10 December 2019 (Tuesday) - Poggered Hoover
Thankfully the dogs were quiet last night and so I slept like a log despite a rather vivid dream in which Boris Johnson had somehow become my best mate.
That was rather unsettling.
I scoffed toast as I watched the last episode of “Big School” (I now need to find something else to pass the time), then had a look at the Internet to see what had happened overnight. A friend was transmitting from the far side of the world; he seemed to be having a good holiday. Not much else had seemed to happen though.
I had a look at my emails. I had loads, but none that were worth having.
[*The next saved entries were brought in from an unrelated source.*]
DFT results

Interstitial H neighboring substitutional F on the O site (H_i–F_O) in monoclinic HfO2 in P21/c, No. 14 (charge -2, on the O site with 4 Hf at 2.14 to 2.25 Å, atom: F with 3 Hf at 2.09 to 2.33 Å and 6 O at 2.39 to 2.69 Å, part of the defect) was studied in PBEsol ΔSCF on r²SCAN geometries (remark: such values missed their lab check, which had only other elements; less sure, as charge may have moved towards the hole), where its core-level F 1s binding-energy shift (relative to F on O's site at charge +1) equals -1.92 eV.

Within r²SCAN ΔSCF on r²SCAN+rVV10 geometries, an F atom (bonded to C; one of 4 alike) of intact adsorbed hexafluoroacetylacetone (enol) on bare α-Al2O3(0001) (coverage 0.73 per nm²) (remark: not checked against measurements; at best metastable, as a reacted form is lower; a bond of the surface opens) is found to have a core-level F 1s binding-energy shift (relative to F bonded to C in gaseous Hhfac, 1.34 Å from its heavy neighbour) of -0.48 eV, an initial-state part of the F 1s shift (relative to F bonded to C in gaseous Hhfac, 1.34 Å from its heavy neighbour) of 0.34 eV and a final-state (screening) part of the F 1s shift (relative to F bonded to C in gaseous Hhfac, 1.34 Å from its heavy neighbour) of -0.82 eV.

An F atom (in C4F6; bonded to C; F-C 1.38 Å; one of 3 alike) of reacted hexafluorobutadiene (turned into C5H3F6 (with CH3 from the slab, on Si)) on TMS-functionalized α-cristobalite SiO2(101) with 2.4 O-TMS and 2.4 OH per nm² (coverage 0.61 per nm²) was studied in HSE06 ΔSCF on r²SCAN+rVV10 geometries (remark: not checked against measurements; one of several forms of this termination; other products may be lower), where its core-level F 1s binding-energy shift (relative to F bonded to C in gaseous C4F6, 1.31 Å from its heavy neighbour) equals -3.15 eV.

An F atom (bonded to Si of the surface; one of 2 alike) of reacted F2 (split into 2 × F (on Si)) on (2×1)-reconstructed Si(100) surface with each dimer atom capped by one F (coverage 0.85 per nm²) was studied in r²SCAN ΔSCF on r²SCAN+rVV10 geometries (remark: not checked against measurements; other products may be lower), where its core-level F 1s binding-energy shift (relative to F bonded to F in gaseous F2) equals -4.64 eV, its initial-state part of the F 1s shift (relative to F bonded to F in gaseous F2) equals -1.72 eV and its final-state (screening) part of the F 1s shift (relative to F bonded to F in gaseous F2) equals -2.92 eV.

Within PBEsol ΔSCF on r²SCAN+rVV10 geometries, an F atom (in C5HF6O2; bonded to C; one of 6 alike) of reacted hexafluoroacetylacetone (enol) (split into C5HF6O2 (on Mo) and H (on O)) on Mo(110)-(2×1) with 0.5 ML of O in threefold hollow sites (coverage 0.89 per nm²) (remark: not checked against measurements; other products may be lower) is found to have a core-level F 1s binding-energy shift (relative to F bonded to C in gaseous Hhfac, 1.32 Å from its heavy neighbour, after adding the adsorbate-free surface's work function) of -2.28 eV.

Within PBEsol ΔSCF on r²SCAN+rVV10 geometries, an F atom (bonded to C; one of 6 alike) of intact adsorbed hexafluoroacetylacetone (enol) on Ru(0001) with a quarter monolayer of atomic oxygen adsorbed at hcp hollows in a (2×2) arrangement (coverage 0.99 per nm²) (remark: not checked against measurements) is found to have a core-level F 1s binding-energy shift (relative to F bonded to C in gaseous Hhfac, 1.34 Å from its heavy neighbour, after adding the adsorbate-free surface's work function) of -1.85 eV.

An F atom (bonded to 2 W of the surface) of the adsorbed product of the step WF6 → WF5* + F* on clean W(110) surface (coverage 0.88 per nm²) was studied in RPBE ΔSCF on r²SCAN+rVV10 geometries (remark: not checked against measurements; the product may have lower forms), where its core-level F 1s binding-energy shift (relative to F bonded to W in gaseous WF6, after adding the adsorbate-free surface's work function) equals -4.11 eV.

Within PBEsol ΔSCF on r²SCAN+rVV10 geometries, an F atom (bonded to Si of the surface) of reacted SiF4 (split into F3Si (on Co) and F (on Si)) on adsorbate-free CoSi2(111) cut to expose an intact Si-Co-Si sandwich layer (coverage 0.91 per nm²) (remark: not checked against measurements; other products may be lower) is found to have a core-level F 1s binding-energy shift (relative to F bonded to Si in gaseous SiF4, after adding the adsorbate-free surface's work function) of -4.85 eV.

An F atom (bonded to Ti of the surface; one of 4 alike) of reacted SF6 (split into F2S (with no bond to the surface) and 4 × F (on Ti)) on clean TiN(100) surface (coverage 0.86 per nm²) was studied in RPBE ΔSCF on r²SCAN+rVV10 geometries (remark: not checked against measurements; other products may be lower), where its core-level F 1s binding-energy shift (relative to F bonded to S in gaseous SF6, after adding the adsorbate-free surface's work function) equals -8.30 eV.

An F atom (in ClF2; bonded to Cl, and to In of the surface) of reacted ClF3 (split into ClF2 (on In and O) and F (on Zn)) on bare amorphous InGaZnO4 (coverage 0.86 per nm²) was studied in r²SCAN ΔSCF on r²SCAN+rVV10 geometries (remark: not checked against measurements; one small patch, and a learned potential made the glass; other products may be lower; less sure, as electrons probably drifted into a level that the hole pulls down), where its core-level F 1s binding-energy shift (relative to F bonded to Cl in gaseous ClF3, the mean over its unlike such atoms) equals -2.24 eV and its final-state (screening) part of the F 1s shift (relative to F bonded to Cl in gaseous ClF3, the mean over its unlike such atoms) equals -1.84 eV.

Within PBEsol ΔSCF on r²SCAN+rVV10 geometries, an F atom (bonded to Si of the surface) of reacted CF3 (split into CF2 (on Si) and F (on Si)) on clean (010)-oriented NiSi surface (Pnma convention, b shorter than a and c) (coverage 0.89 per nm²) (remark: not checked against measurements; the thin slab distorts; the surface is metastable, as it has a lower form; other products may be lower) is found to have a core-level F 1s binding-energy shift (relative to F bonded to H in gaseous HF, after adding the adsorbate-free surface's work function) of -4.64 eV.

Amazon were suggesting e-books that I’d either already bought or didn’t interest me. LinkedIn suggested I applied for a job as a GP in Hastings. I deleted quite a few emails without even looking at them.
With Fudge snoring on one side of me and Sid on the other, I then spent a few minutes geo-puzzling. A new series of geo-puzzles appeared in the (vaguely) Orpington area last week and I’ve struggling with some of them. There is a conundrum to solve and having solved it you have a word. You then take that word, turn the letters into numbers (A=1, B=2 etc)… the numbers is the easy bit. Solving the conundrums is hard. All of the answers begin with the letter “Q” – Q is for oats is “Quaker”. “ Q is for bike is “Quad”. Easy… so what about “Q is for Yes Minister!” or “Q is for very powerful”? And what on Earth is “Q is for Australians getting in a jam”? Despite being a genius (!) with post-graduate qualifications, these (and most) geo-puzzles have me foxed.
I opened the tenth window of my Lego advent calendar (to give me something to be thinking about during the day), put on the other new shirt I bought at the weekend, and set off to work.
As I drove to work on a very dark morning the pundits on the radio had the hump. They had boiled the Prime Minister's piss yesterday, and so he's now hinted that the government will review the funding of the BBC. And he's got a point. When I watch some channels I have to put up with adverts; when I watch others I specifically pay for those channels. Why should I be legally obliged to pay for a channel which I rarely (if ever) watch? OK - I listen to a *lot* of BBC radio, but why can't they fund themselves like every other TV or radio channel does?
They then carried on their series of interviews with the leaders of the major political parties. Today they wheeled on the leader of the Scottish Nationalists Nicola Sturgeon who (surprisingly) made a lot of sense about Brexit, the NHS and Scottish independence. If there was an SNP candidate standing on the south coast of England, I'd consider voting for them after what I heard this morning.
In stark contrast the actor Hugh Grant then came on and made a complete pig's ear of trying to make the case for tactical voting. Being a lovable upper-class twit might work on soppy films, but it doesn't make for a convincing political stance.
I did my bit at work, and was a tad late getting home. I managed to sneak in without a single dog realising; they were all too busy scoffing their dinner.
Whilst dinner boiled, "er indoors TM" did some hoovering. The hoover’s poggered… apparently it’s my fault.